Drill, crime and race: what is inciting violence on London’s streets?
In February this year, headlines branded London the ‘murder capital’ as its homicide rate overtook New York for the first time in modern history. One of the many explanations offered has been the rise of a new underground genre of hip-hop called drill. Originating in Chicago, London’s drill scene has developed its own distinct cultural tropes and style. Drill music videos often feature groups of masked men, all in black, brandishing weapons. The New York Times dubbed drill the ‘soundtrack of London’s murders’.
The Metropolitan Police claim that these videos, when posted on YouTube, directly cause violence when rappers insult and provoke their rivals or ‘opps’. The Met have ordered YouTube to take down dozens of videos and plan to prosecute rappers who stoke gang feuds with their lyrics under anti-terror laws. The rap group 1011 were issued an unprecedented court order, banning them from mentioning death or injury in their lyrics and forcing them to inform the police within 24 hours of releasing new music videos. Under upcoming measures, lyrics which ‘incite violence’ will not even need to be linked to a specific attack to secure a conviction.

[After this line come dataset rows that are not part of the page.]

| compound | space group | system | theory | remark | result |
|---|---|---|---|---|---|
| amorphous strontium silicon tantalum oxide (Sr0.48Si0.36Ta0.16O1.6) | - | - | ML-r2SCAN meta-GGA | a learned potential made the glass | predicted gap with tail states 4.17 eV |
| Ta6NbCoOs2Pd2(0 0 1) surface | Pmmn, No. 59 | - | ML-r2SCAN meta-GGA | - | work function 4.59 eV |
| V12CoSi3(1 1 2) surface | Pmmm, No. 47 | - | ML-r2SCAN meta-GGA | - | surface energy 2.72 J/m² |
| MgSn3 | Pnma | (010) surface | ML-r2SCAN meta-GGA | - | work function 4.05 eV |
| KNaMoO3·3H2O | P31c, No. 159 | - | ML-HSE06 hybrid DFT | - | electronic permittivity 2.46 |
| a-SiO2/a-HfO2 interface with Li–W oxide interlayer (cation ratio 50:50) | - | - | ML-r2SCAN meta-GGA | a learned potential made the glass; this method failed a lab check; the HfO2 is largely crystalline | threshold shift -0.651 V |
| Ta2VN5 | P21/c, No. 14 | fluorine on the nitrogen site, defect formation energy minimized over growth conditions | ML-r2SCAN with HSE06 band edges | further charges may be stable | formation energy with Fermi level in mid gap -0.49 eV |
| YRu4As12 | Im-3 | - | ML-r2SCAN meta-GGA | - | formation energy -0.51 eV per atom |
| RhRu(CN)4 | I4/m, No. 87 | - | ML-r2SCAN+rVV10 | - | shear modulus 16.8 GPa |
| Sr(HTeO3)2 | P-1, No. 2 | - | ML-r2SCAN+rVV10 | - | hole mass 3.5 m_e |
| Pnma SrZnO2(101) with a P-3m1 PdTe2(0001) overlayer | - | - | ML-r2SCAN+rVV10 | this method failed a lab check | work of separation 0.51 J/m² |
| P-4m2 HgCdTe2(112) [zincblende (110)]/Fd-3m ZnGa2O4(100) | - | - | ML-r2SCAN+rVV10 with HSE06 band edges | - | valence offset (film less substrate) 3.33 eV |
| GdAl3O6 | R-3 | - | ML-r2SCAN meta-GGA | - | bulk modulus 205 GPa |
| silicon disulfide | P21/c, No. 14 | nitrogen on the sulfur site | ML-HSE06 hybrid DFT | further charges may be stable | transition level above valence band (0/-1) 1.23 eV |
| YTeCl | Pnma, No. 62 | - | ML-HSE06 hybrid DFT | - | predicted band gap 2.28 eV |
| MnN2O2F4 | P-1, No. 2 | - | ML-r2SCAN+rVV10 | - | bulk modulus 19.2 GPa |
| amorphous Si57Ge33Al10 oxide | - | - | ML-r2SCAN+rVV10 | a learned potential made the glass | formation energy -2.56 eV/atom |
| β-AlGaO3/β-Al0.75In0.5Ga0.75O3 on β-Al0.25In0.5Ga1.25O3(010) | - | - | an ML model of a dielectric-dependent hybrid + SOC | this method failed a lab check | hole barrier from the first layer into the second 0.01 eV |
| Hf6TaV2Fe2Pd | P4/mmm, No. 123 | - | ML-r2SCAN meta-GGA | - | plasma frequency 2.92 eV |
| Hf2MnZn6 | P-3m1 | - | ML-GGA-PBEsol | - | resistivity at 300 K 77 μΩ cm |
| amorphous tin aluminum indium oxide (Sn0.59Al0.25In0.16O1.795) | - | - | ML-r2SCAN+rVV10 | a learned potential made the glass | formation energy -2.07 eV/atom |
| YNi3 on Ge(111) | - | - | ML-r2SCAN meta-GGA | - | interface energy -0.38 J/m² |
| Na2ZrO3 | Cmc21 | (100) surface, from the bulk band edges | ML-r2SCAN meta-GGA | - | ionization potential 4.89 eV |
| 1L-PdSe2 on an Ag(110) electrode | - | - | ML-r2SCAN+rVV10 with HSE06 band edges | this method failed a lab check | electron barrier 0.69 eV |
| Sr2P2Se6 | R-3, No. 148 | - | ML-r2SCAN and r2SCAN+rVV10 | - | electronic permittivity 5.31 |
| Bi9TeS2Br21 | P3m1, No. 156 | - | ML-HSE06 hybrid DFT | - | predicted band gap 2.61 eV |
| YAgGa3(1 1 0) surface | I-4m2, No. 119 | - | ML-r2SCAN meta-GGA | - | adsorption energy of F by r2SCAN -1.84 eV |
| Ru(0001) on LaGaO3(100) (orthorhombic perovskite structure) | - | - | ML-r2SCAN+rVV10 | this method failed a lab check | work of separation 1.80 J/m² |
| a-Te-La-O (cation ratio Te:La = 90:10) | - | - | ML-r2SCAN with HSE06's shift | a learned potential made the glass; this method failed a lab check | predicted Tauc gap 3.62 eV |
| Ta2O5 | Pmmn | - | ML-r2SCAN+U | - | static dielectric constant 34.0 |
| I4/mmm Ba2ZrO4(001) on R-3m RbTmO2(10-14), fit 2 | - | - | ML-r2SCAN+rVV10 | this method failed a lab check | work of separation 0.81 J/m² |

Critics of the police’s approach say they are dangerously blurring the lines between violent-themed lyrics and real-life violence, between music and criminality. The drill question is perhaps a quandary as old as modern entertainment itself: does music reflect your environment or shape it? Drill rapper DJ Bempah argues, ‘if that’s what you see in your environment, as an artist, that’s what you portray in your lyrics’. Some see the clampdown on drill as an unwarranted attack on young black men in London, who already face what many see as police harassment.
Furthermore, history is full of examples of moral panics over youth subcultures and music genres, from mods and rockers in the 1960s and 1970s, to the parental advisory panic over gangsta rap in the 1990s, to grime in the 2000s.
But is drill different? By focusing on drill as artistic expression, might we miss its more intimate relationship to a new nihilism in London street culture? Stanley Groupal, father of 15-year-old Jermaine, who was stabbed by the drill artist M Trap-O, claims his son would ‘still be here’ were it not for ‘demonic’ drill. Some drill rappers have incriminated themselves through their lyrics when they have described real, not imagined, murders in detail in their songs. The feuds between rappers in some cases really do escalate into violence. Before Siddique Kamara – a 23-year-old rapper known as Incognito and a member of drill group Moscow17 – was stabbed to death in August, he conceded: ‘You see with the crime that’s happening right now, music does influence it. You’ve got to put your hands up and say drill music does influence it.’ However, he added: ‘But knife crime and gun crime has been going on way before drill music, so if you want to talk about 10 years, 20 years, people were still getting cheffed up [attacked with knives].’
Meanwhile, YouTube compilations denounce rappers who don’t act on their threats as ‘wet’ to hundreds of thousands of viewers. Then there’s the literal nature of drill’s violent lyrics, with some artists deliberately eschewing metaphor, and the nihilism of the violent threats that are delivered over a slow beat, with nonchalant talk of stabbings (‘touching’) and acid attacks (‘splashing’).
Are court orders that limit what artists can say anything other than an attack on artistic expression? Should drill artists in particular take greater responsibility for the consequences of their work? Is drill ‘art’ at all or simply intimidation set to a beat? Does focusing on music distract from more complex social factors responsible for London’s rise in violent crime or do the violent, nihilistic tones of drill point to something more disturbing? Is the targeting of drill just another form of racism? How can we tackle the vicious gang war on London’s streets?